**Prompt**
According to the book review of "Attention-Seeking Behavior", what gave the narrator a need to control the narrative of her life? Explain in one to three sentences.

**Page extract**

ATTENTION-SEEKING BEHAVIOR

by Aea Varfis-van Warmelo

Pub Date: May 19th, 2026
ISBN: 9781644453902
Publisher: Graywolf

A meditation on truth and its consequences, told by a consummate liar.

The narrator of this slim, scholarly, sexy novel has been a liar since childhood. Raised in Athens until the age of 16, her seamlessly multilingual upbringing, combined with an unusual degree of independence necessitated by her mother’s long illness and eventual death, impressed upon her a need to control the narrative of her life—by inventing it. By lying, in other words, which she does fluently, constantly, and largely without guilt. As a young adult living in London, she has created a compartmentalized life in which her flatmates, editors at freelance jobs, the director of her stalled master’s program in writing, and rotation of simultaneous sexual partners all believe different things about her past, present, and plans for the future. Then she meets Normal Ben, at first another pleasurable two-week interlude on her strictly organized schedule, whose stolid security in his own identity, quick wit, kindness, and sexual chemistry with the narrator cause her to let the relationship linger and grow. At around the same time, she starts a correspondence with Anna, an American journalist, that develops into an economic and intellectual affiliation. When Anna gives her a more involved assignment, the narrator finds herself obsessively cataloging transcriptions of a particularly nasty “he said, she said” rape case wherein both participants’ act of speaking their truth has erased any chance that this truth might exist in an objective fashion. Exposure to this story triggers a complex renegotiation of her own abuse at the hands of an ex-lover, which has ramifications on her relationship with Normal Ben that are far more nuanced than being caught in either a lie or in the slippery, non-negotiable truth. The novel is told by a relentlessly confident narrator who intersperses her accounts of sex, domination, control, and the interplay of power with passages of scholarly nonfiction detailing psychologist Paul Ekman’s attempt to develop a universal catalog of emotions and the ramifications of that work on policing in the U.S. and in the U.K. The result is an emotional novel fraught with science; a scientific novel supported by sensation; and a rare admission that the truth is true not because it happened, but because it was believed.

Complex and enigmatic; a book that defies both expectations and definition.

**Supplied records**
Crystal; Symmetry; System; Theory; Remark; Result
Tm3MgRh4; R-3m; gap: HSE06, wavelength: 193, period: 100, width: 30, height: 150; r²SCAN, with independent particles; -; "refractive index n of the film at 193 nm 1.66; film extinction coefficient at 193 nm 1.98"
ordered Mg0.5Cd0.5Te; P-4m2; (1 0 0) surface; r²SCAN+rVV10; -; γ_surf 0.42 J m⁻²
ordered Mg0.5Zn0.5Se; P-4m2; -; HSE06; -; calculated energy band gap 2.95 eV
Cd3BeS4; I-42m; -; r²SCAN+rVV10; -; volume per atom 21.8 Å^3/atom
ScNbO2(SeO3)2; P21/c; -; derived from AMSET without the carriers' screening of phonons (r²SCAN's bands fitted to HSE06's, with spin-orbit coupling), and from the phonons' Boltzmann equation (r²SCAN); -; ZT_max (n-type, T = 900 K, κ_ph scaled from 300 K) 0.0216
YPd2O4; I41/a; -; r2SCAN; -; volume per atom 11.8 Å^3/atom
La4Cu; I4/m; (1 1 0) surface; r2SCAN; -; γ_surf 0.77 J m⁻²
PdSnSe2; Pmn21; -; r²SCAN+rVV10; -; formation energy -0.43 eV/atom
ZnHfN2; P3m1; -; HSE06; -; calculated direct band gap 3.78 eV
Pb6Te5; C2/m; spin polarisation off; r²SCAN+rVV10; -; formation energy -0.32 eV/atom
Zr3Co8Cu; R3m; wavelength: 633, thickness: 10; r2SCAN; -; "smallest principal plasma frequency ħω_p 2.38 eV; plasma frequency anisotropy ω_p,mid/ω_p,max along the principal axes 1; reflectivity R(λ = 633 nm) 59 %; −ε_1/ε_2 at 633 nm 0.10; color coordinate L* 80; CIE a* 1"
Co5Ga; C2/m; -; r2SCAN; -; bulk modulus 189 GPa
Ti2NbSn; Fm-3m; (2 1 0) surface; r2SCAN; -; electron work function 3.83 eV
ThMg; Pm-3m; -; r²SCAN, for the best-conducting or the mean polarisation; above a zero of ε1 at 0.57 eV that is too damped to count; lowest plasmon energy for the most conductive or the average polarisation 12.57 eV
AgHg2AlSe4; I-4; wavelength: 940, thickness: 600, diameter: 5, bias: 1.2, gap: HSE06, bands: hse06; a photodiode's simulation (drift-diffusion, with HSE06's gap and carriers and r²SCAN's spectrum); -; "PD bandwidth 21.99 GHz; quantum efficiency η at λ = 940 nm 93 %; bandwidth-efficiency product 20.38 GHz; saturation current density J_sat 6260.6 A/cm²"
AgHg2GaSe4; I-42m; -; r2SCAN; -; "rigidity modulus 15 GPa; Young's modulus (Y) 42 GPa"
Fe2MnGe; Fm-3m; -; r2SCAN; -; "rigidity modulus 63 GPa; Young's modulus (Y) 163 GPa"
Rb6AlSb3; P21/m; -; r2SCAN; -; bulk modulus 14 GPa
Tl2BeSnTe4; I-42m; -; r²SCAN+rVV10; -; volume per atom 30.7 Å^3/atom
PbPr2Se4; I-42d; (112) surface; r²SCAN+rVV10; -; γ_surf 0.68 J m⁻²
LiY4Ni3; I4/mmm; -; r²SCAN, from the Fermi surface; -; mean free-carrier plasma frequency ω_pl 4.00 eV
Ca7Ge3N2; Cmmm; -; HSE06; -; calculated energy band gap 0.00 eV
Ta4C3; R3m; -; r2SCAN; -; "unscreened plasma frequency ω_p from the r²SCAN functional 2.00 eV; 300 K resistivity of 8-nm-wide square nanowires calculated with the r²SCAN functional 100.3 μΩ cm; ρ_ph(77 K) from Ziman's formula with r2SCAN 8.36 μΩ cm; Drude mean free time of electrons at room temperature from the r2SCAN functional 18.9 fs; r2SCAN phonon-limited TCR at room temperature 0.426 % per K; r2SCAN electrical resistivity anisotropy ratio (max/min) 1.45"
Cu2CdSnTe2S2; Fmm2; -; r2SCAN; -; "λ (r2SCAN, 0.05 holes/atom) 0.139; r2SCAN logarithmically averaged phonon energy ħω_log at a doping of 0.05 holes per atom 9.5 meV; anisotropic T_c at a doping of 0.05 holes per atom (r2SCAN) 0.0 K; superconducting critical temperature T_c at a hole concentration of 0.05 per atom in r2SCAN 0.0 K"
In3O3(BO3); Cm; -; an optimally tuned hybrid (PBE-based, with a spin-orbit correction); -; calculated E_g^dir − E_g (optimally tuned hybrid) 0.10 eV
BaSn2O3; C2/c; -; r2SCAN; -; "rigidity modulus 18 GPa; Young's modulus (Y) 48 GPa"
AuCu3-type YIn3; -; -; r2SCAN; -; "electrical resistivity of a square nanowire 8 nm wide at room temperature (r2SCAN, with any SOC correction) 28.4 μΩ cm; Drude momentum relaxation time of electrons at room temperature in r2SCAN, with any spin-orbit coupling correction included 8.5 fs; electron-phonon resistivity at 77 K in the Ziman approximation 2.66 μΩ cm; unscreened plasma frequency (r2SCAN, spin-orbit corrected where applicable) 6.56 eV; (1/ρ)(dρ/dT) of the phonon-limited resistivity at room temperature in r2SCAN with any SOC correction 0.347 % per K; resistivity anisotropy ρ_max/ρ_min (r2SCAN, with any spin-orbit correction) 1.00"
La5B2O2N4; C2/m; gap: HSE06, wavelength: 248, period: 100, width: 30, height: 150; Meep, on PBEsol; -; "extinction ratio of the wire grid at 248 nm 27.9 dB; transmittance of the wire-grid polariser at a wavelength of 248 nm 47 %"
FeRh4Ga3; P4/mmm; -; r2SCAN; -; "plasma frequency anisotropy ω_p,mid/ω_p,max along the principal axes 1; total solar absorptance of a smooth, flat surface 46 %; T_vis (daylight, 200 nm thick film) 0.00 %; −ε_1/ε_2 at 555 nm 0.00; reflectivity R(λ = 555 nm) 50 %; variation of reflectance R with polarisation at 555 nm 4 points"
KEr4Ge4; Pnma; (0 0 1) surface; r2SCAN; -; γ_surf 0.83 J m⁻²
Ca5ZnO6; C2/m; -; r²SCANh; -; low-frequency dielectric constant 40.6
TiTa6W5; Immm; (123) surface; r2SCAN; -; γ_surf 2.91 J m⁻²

**Exercise result**
Her seamlessly multilingual upbringing in Athens, where she was raised until the age of 16, combined with an unusual degree of independence to impress this need upon her. That independence was necessitated by her mother's long illness and eventual death.